**EXERCISE DESCRIPTION:** Count the lines below that hold "orthorhombic". Give the number without comment.

**RECORDED DATA:**
orthorhombic ordered ZrTa$_{0.5}$Nb$_{0.5}$Ge in Immm, #71 (+3% biaxial strain in the (001) plane, other dimensions held) was studied in PET-OMat-S (machine-learned potential) (remark: without LO-TO splitting), where its highest-frequency Γ mode without LO–TO splitting equals 229 1/cm.
trigonal Ba$_{3}$Hf$_{2}$SnO$_{9}$ in P$\bar{3}$m1, #164 was studied in r2SCAN (remark: without LO-TO splitting), where its highest-frequency Γ mode without LO–TO splitting equals 795 1/cm.
orthorhombic CuAl in Pmmm, #47 (on the lattice of PtAl) was studied in HSE03 (remark: without LO-TO splitting), where its highest-frequency Γ mode without LO–TO splitting equals 199 1/cm.
Within PET-OMat-S (machine-learned potential), tetragonal CaZr$_{2}$Ni$_{2}$ in I4/mmm, #139 (remark: without LO-TO splitting) is found to have a highest-frequency Γ mode without LO–TO splitting of 245 1/cm.
Within MACE-MPA-0+D3(BJ) (machine-learned potential), zinc blende ZnSe in F$\bar{4}$3m, #216 (at 0.5 GPa) (remark: without LO-TO splitting) is found to have a highest-frequency Γ mode without LO–TO splitting of 208 1/cm. Measurements on ZnSe (zinc blende, F-43m) at ambient pressure find a highest zone-centre phonon of 205 cm⁻¹ (powder, 300 K, Raman scattering).
Within HSE06, TaCr2 in Fd-3m (remark: without LO-TO splitting) is found to have a highest-frequency Γ mode without LO–TO splitting of 423 1/cm.
Within r2SCAN, trigonal HgMn$_{3}$SeTe$_{3}$ in P3m1, #156 (on the lattice of HgZn3SeTe3) (remark: without LO-TO splitting) is found to have a highest-frequency Γ mode without LO–TO splitting of 247 1/cm.
cubic SbRh$_{3}$ in Pm$\bar{3}$m, #221 (+2.4% biaxial strain in the (001) plane) was studied in HSE06 (remark: without LO-TO splitting), where its highest-frequency Γ mode without LO–TO splitting equals 240 1/cm.
Within PET-OMat-S (machine-learned potential), hexagonal ZrPtGe in P$\bar{6}$m2, #187 (remark: without LO-TO splitting) is found to have a highest-frequency Γ mode without LO–TO splitting of 231 1/cm.
rhombohedral molybdenum triboride in R$\bar{3}$m, #166 (+1.6% biaxial strain in the (0001) plane) was studied in PBEsol (remark: without LO-TO splitting), where its highest-frequency Γ mode without LO–TO splitting equals 908 1/cm.
monoclinic In$_{2}$BNP$_{2}$ in Cm, #8 (-1.5% uniaxial strain along [001]) was studied in PBEsol (remark: without LO-TO splitting), where its highest-frequency Γ mode without LO–TO splitting equals 940 1/cm.
tetragonal Cu$_{2}$MnSiSe$_{4}$ in I$\bar{4}$2m, #121 (on the lattice of Cu2CdSiSe4) was studied in PBEsol (remark: without LO-TO splitting), where its highest-frequency Γ mode without LO–TO splitting equals 372 1/cm.
rhombohedral Ba$_{2}$AgP in R$\bar{3}$m, #166 was studied in PET-OMat-S+D3(BJ) (machine-learned potential) (remark: without LO-TO splitting), where its highest-frequency Γ mode without LO–TO splitting equals 194 1/cm.
HfSc3Ta4Ga4 in I4mm (-3% uniaxial strain along [100]) was studied in PBEsol (remark: without LO-TO splitting), where its highest-frequency Γ mode without LO–TO splitting equals 266 1/cm.
Within r2SCAN, rhombohedral AgCNS in R3m, #160 (remark: without LO-TO splitting) is found to have a highest-frequency Γ mode without LO–TO splitting of 2204 1/cm. Experiment gives AgCNS (C2/c) a highest zone-centre phonon of 2150 cm⁻¹ (powder, Raman).
Within PET-OMat-S (machine-learned potential), monoclinic PbSn$_{5}$Se$_{6}$ in C2/m, #12 (+3.6% shear strain between [001] and [010]) (remark: without LO-TO splitting) is found to have a highest-frequency Γ mode without LO–TO splitting of 137 1/cm.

**SOLUTION BELOW:** 2